Work item A
According to the email thread on the Android JIT patch, under what identifier was the commit made?
Work item B
Please list the names of all the header fields that come directly under "-----Original Message-----" in the email thread, leaving out their contents.
Work item C
In one or two sentences, explain what lies behind the remark "Oh, I see now." in the email thread, using what its writer says right after it.

Document segment
● ● ● ● ●

[LLVMdev] Android JIT patch

James Lyon jameslyon0 at gmail.com
Fri Nov 15 10:46:32 PST 2013


Thank you!

On 15/11/13 18:04, Kaylor, Andrew wrote:
> Committed as r194832.
>
> -----Original Message-----
> From: James Lyon [mailto:jameslyon0 at gmail.com]
> Sent: Thursday, November 14, 2013 4:58 PM
> To: Kaylor, Andrew; LLVM Dev
> Subject: Re: [LLVMdev] Android JIT patch
>
> Here's an updated version with more comments.
>
> James
>
> On 14/11/13 23:06, Kaylor, Andrew wrote:
>> Oh, I see now.  It turns out that even knowing what the end goal was I misunderstood part of what the macros were doing.

● ● ● ● ●

Record extracts
Computed values

Formula & Space group & System & lab value & Theory & Remark & Result \\
\hline
Ta2GaC MAX phase & P63/mmc & - & - & SOGGA & - & ΔE$_f$ -0.60 eV atom⁻¹ \\
rhombohedral antimony tritelluride & R$\bar{3}$m, rhombohedral & - & volume = 31.97 Å³/atom (302 K, diffraction) & PBEsol+D3(BJ) & - & V/N 30.6 A^3/atom \\
MgGa2SiN4 & Pmm2 & - & - & DFT-HSE06 & - & calculated minimum direct band gap 2.956 eV \\
C$_4$H$_8$N$_2$O$_2$Se & P$\bar{1}$, triclinic & -3% uniaxial strain along [010] & - & rVV10 & doubtful & hole conductivity effective mass (directional harmonic mean) 3.191 m₀ \\
lanthanum yttriate (LaYO$_3$) & R$\bar{3}$, rhombohedral & at 9 GPa & - & DFT-PBEsol & - & V/N 14.6 A^3/atom \\
BaYMn4P4 & P4/mmm & - & - & SevenNet-l3i5 (machine-learned potential) & - & ΔE$_f$ -0.88 eV atom⁻¹ \\
CoPd$_3$ & R$\bar{3}$m, rhombohedral & at 10 GPa & CoPd3 (phase not stated) at ambient pressure: ordered moment = 2 μB (for Co, neutron diffraction) & DFT-r2SCAN & - & density of electronic states g(E) within roughly 0.2 eV on either side of the Fermi level 0.825 states/eV per atom; average Fermi velocity 4.315 10⁵ m/s; spin polarization near E$_F$ -58.10 %; largest local magnetic moment (spin contribution) 2.208 Bohr magnetons; M$_{orb}$ for the most magnetic atomic species 0.111 Bohr magnetons \\
CdPtSn & F$\bar{4}$3m, cubic & - & - & DFT-HSE06 & - & lowest ω$_{opt}$(Γ) (< 0 if imaginary) 133.8 cm^-1 \\
Mn2GeAl & P4/mmm & - & - & DFT (LDA) & - & V/N 11.8 A^3/atom \\
tetragonal Al4Pt2CoTa & P4/mmm, No. 123 & - & - & DFT (LDA) & - & ΔE$_f$ -0.57 eV atom⁻¹ \\
CaNiGe$_2$ & Cmcm, orthorhombic & - & - & BLYP & - & density of electronic states g(E) within roughly 0.2 eV on either side of the Fermi level 0.459 states/eV per atom \\
CaZn3O4 & P1 & P1 order with 42% unlike pairs & - & PBEsol+U & doubtful: it includes the strain energy of another functional's geometry & energy difference ΔE with respect to the Cm ordered configuration -0.005 meV/atom \\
ZnSnTe2, free-standing 2D crystal, parallel-stacked bilayer with Te in the hollow position by HSEsol (remark: doubtful) => E_vac − E_VBM 6.18 eV
WTe2, sheet by r²SCAN+rVV10 => E_vac − E_VBM 4.88 eV
MoSe2, free-standing 2D crystal, parallel bilayer, Se-on-Se stacking by LDA => E_vac − E_VBM 5.55 eV
GaInSeTe, free-standing 2D crystal, double layer, interlayer rotation 180°, Se at the In top site by PBE0@PBE (remark: doubtful) => E_vac − E_VBM 5.51 eV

With r²SCAN+rVV10, we obtain for a neutral missing Te atom in CsAc<sub>2</sub>CuTeSe<sub>3</sub> in Cmcm a change in net spin moment caused by a single vacancy of 0.00 μB.
Calculations on Fe<sub>5</sub>SiN<sub>6</sub>(1 1 -2) in C2 with DFT (r2SCAN) yield a surface energy of 1.50 J m-2.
DFT-LDA run on BiAs7Se12 (space group Pm, No. 6) (remark: doubtful: it includes the strain energy of another functional's geometry) finished: ΔH_mix relative to Bi2Se3 (Pnma) and As2Se3 (Pnma) = 11.50 meV per atom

{"formula": "Nb2V2C3", "sg": "#12", "xc": "DFT (r2SCAN)", "remark": "without LO-TO splitting", "maximum zone-center phonon frequency (no LO-TO splitting) [cm-1]": 711}
{"formula": "In2Ga3As3S3", "sg": "Pmm2", "xc": "r2SCAN+rVV10", "remark": "without LO-TO splitting", "maximum zone-center phonon frequency (no LO-TO splitting) [cm-1]": 373}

DFT results

HSE06 hybrid DFT predicts that a Si dangling bond (backed by two Si and one O) with P in place of the Si near the interface of Al2O3 on Si(001) (0.6 Å into the Si from interface 1, the upper (001) face of Si against Al2O3) (remark: one site in one model; this method missed its lab check) has an isotropic hyperfine constant a_iso for P-31 on the atom carrying the most spin, charge state -1 of 82.3 MHz.

HSE06 hybrid DFT predicts that a Si dangling bond (backed by three N) with P in place of the Si near the interface of Si3N4 on the polar faces of GaN (1.0 Å into the amorphous Si3N4 from interface 2, the N face, (000-1), of GaN against Si3N4) (remark: one site in one model; this method missed its lab check) has an isotropic hyperfine constant a_iso for P-31 on the atom carrying the most spin, charge state +1 of 1942.7 MHz.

First-principles data

CsRb2ReO4 (space group I-4), +2.4% biaxial strain in the (001) plane; HSE; volume per atom 22.8 Å³ per atom
tetragonal GdY5Ag4Al2 intermetallic (space group I4/mmm, #139); HSE; volume per atom 24.1 Å³ per atom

● ● ● ● ●

Answer area A
r194832

Answer area B
From, Sent, To, Subject

Answer area C
The writer had misunderstood part of what the macros were doing, even while knowing what the end goal was.